Given passage: Begin
The dreams eventually inspired her to start the Climate Dreams Project in 2019, and since then she’s been creating a space where people can share anecdotes about climate dreams, mostly anonymously.
One of the dreams submitted in the collection is of people digging holes in the desert so that the rising seas would have a place to go. Another dream tells of a “Flood” soccer match in which the players float on inner tubes in the second half.
Another person who shared four climate dreams told of one in which billions of people poured into a giant room that looked like a video game sports arena, but was big enough to hold the world’s population. “At the end of the dream, the whole face of the Earth was different,” they wrote. “It was completely frozen and the only habitable part was a giant plateau with a city on it.”
Climate change seems to have woven itself into the “fabric of dreams,” as Crawford puts it.
Studying dreams can be slippery. We don’t always remember them, and their interpretation is highly subjective. But according to a survey of 1,009 people conducted by The Harris Poll in June on behalf of the media, more than a third of people in the US have dreamed about climate change at least once in their lives.
According to the study, the images and sensations evoked by these dreams vary widely. Most people’s climate dreams are associated with extreme weather or natural disasters; fewer are those about mosquitoes and grasshoppers or about political leaders and laws. The most commonly reported emotions are fear and stress, with the exception of millennials, who seem to have more hopeful dreams.
The prevalence of climate dreams decreases with age: 56% of people between the ages of 18 and 34 said they had at least one climate dream in their lifetime, compared to 14% of people over the age of 55. Men seem to dream more about climate change than women. And people of color dream about it a lot more than white people.
Taken together, the data gives us a new perspective on how the country may be feeling about climate change.
Given passage: End
### [Work item]
According to the given passage about climate dreams, how many people took part in the survey conducted by The Harris Poll in June?
Entries shown: Begin
Computed values

* monoclinic Ga2InN3 (space group Cm, No. 8), lead dopant on an indium site (site 1 of 2), 1/4 substitution: PW91 (remark: doubtful: it includes the strain energy of another functional's geometry) ΔE_sub 2.21 eV
* rhombohedral AgZr (space group R-3m, No. 166), hafnium dopant on a zirconium site, 1/16 substitution: PBEsol ΔE_sub 0.13 eV
* orthorhombic Ru3YB2 (space group Cmmm, No. 65), strontium dopant on an yttrium site, doped at 1 in 6, biaxially strained by -1.6% in the (10-10) plane: PET-OMAD-S (machine-learned potential) ΔE_sub 1.74 eV
* monoclinic ordered TiGe0.75Si1.25 (space group C2, No. 5), antimony dopant on a germanium site (site 2 of 3), 1/9 substitution: LDA (remark: doubtful: it includes the strain energy of another functional's geometry) ΔE_sub 0.74 eV
* monoclinic ordered Ge0.375Si0.625 (space group Pm, No. 6), arsenic dopant on a silicon site (site 1 of 5), 1/20 substitution: AM05 (remark: doubtful: it includes the strain energy of another functional's geometry) ΔE_sub 0.58 eV
* rhombohedral ordered KTa0.5Nb0.5O3 (space group R3m, No. 160), hafnium dopant on a niobium site, 1/4 substitution: PBE (remark: doubtful) ΔE_sub -0.18 eV
* trigonal GaSb (space group P3m1, No. 156), magnesium dopant on a gallium site, 1/18 substitution: PET-OMAD-S (machine-learned potential) ΔE_sub 0.22 eV
* trigonal SnHfSSe3 (space group P3m1, No. 156), tellurium dopant on a sulfur site, 1/4 substitution: PBE (remark: doubtful: it includes the strain energy of another functional's geometry) ΔE_sub 0.50 eV
* tetragonal Al4CuPt (space group I422, No. 97), silicon dopant on an aluminum site, 1/16 substitution: PET-OMat-S (machine-learned potential) ΔE_sub 0.39 eV
* orthorhombic Zn2MgO3 (space group Cmc21, No. 36), gallium dopant on a zinc site (site 2 of 2), 1/8 substitution: r2SCAN+rVV10 (remark: doubtful: it includes the strain energy of another functional's geometry) ΔE_sub 0.33 eV
* trigonal ordered Sn0.125Ge0.75Si0.125 (space group P3m1, No. 156), gallium dopant on a tin site, 1/4 substitution: r²SCAN ΔE_sub -0.43 eV
* rhombohedral ordered W0.5Mo0.5S2 (space group R3m, No. 160), antimony dopant on a sulfur site (site 4 of 4), 1/16 substitution: PBE+D3(BJ) ΔE_sub 2.46 eV
* trigonal Ta2N (space group P-3m1, No. 164), selenium dopant on a nitrogen site, 1/9 substitution: MACE-MPA-0 (machine-learned potential) ΔE_sub 3.72 eV
* trigonal Ge2SbAsTe5 (space group P3m1, No. 156), indium dopant on a germanium site (site 2 of 2), 1/8 substitution: r²SCAN (remark: doubtful: it includes the strain energy of another functional's geometry) ΔE_sub -0.62 eV
* orthorhombic ordered Ta0.5Nb0.5N (space group Cmc21, No. 36), molybdenum dopant on a tantalum site, 1/8 substitution: r2SCAN+D3(BJ)+SOC (remark: doubtful: it includes the strain energy of another functional's geometry) ΔE_sub 1.57 eV
* hexagonal AcN (space group P63mc, No. 186), oxygen dopant on a nitrogen site, 1/24 substitution: r²SCAN ΔE_sub -3.36 eV
* orthorhombic ordered Zr0.5Ti0.5Si2 (space group F222, No. 22), tantalum dopant on a zirconium site, 1/6 substitution: PET-OMAD-S (machine-learned potential) ΔE_sub -0.04 eV
* tetragonal Na2KBN2 (space group I4/mmm, No. 139), lead dopant on a sodium site, 1/10 substitution: MACE-MPA-0 (machine-learned potential) ΔE_sub 2.31 eV
* InGa3Sb4 (space group R3m), Te substituting for Sb (site 2 of 4), 1 in 16: PBE (remark: doubtful) ΔE_sub -0.07 eV
* cubic Pd (space group Fm-3m, No. 225), substitutional platinum, 1/27 substitution: PBEsol ΔE_sub -0.11 eV
* SiO2 (space group C2), Ga substituting for Si (site 2 of 3), 1 in 8: PBEsol (remark: doubtful: it includes the strain energy of another functional's geometry) ΔE_sub 5.86 eV
* trigonal InAgAu3 (space group P3m1, No. 156), tin dopant on an indium site, 1/6 substitution: PBE ΔE_sub 0.08 eV
* hexagonal TaMoS2Se2 (space group P-6m2, No. 187), chlorine dopant on a sulfur site, 1/8 substitution: rev-vdW-DF2 (remark: doubtful: it includes the strain energy of another functional's geometry) ΔE_sub -0.54 eV
* rhombohedral In2Sc2YN5 (space group R3m, No. 160), titanium dopant on an yttrium site, 1/4 substitution: PBE ΔE_sub 0.68 eV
Entries shown: End
### [Solution below]
1,009 people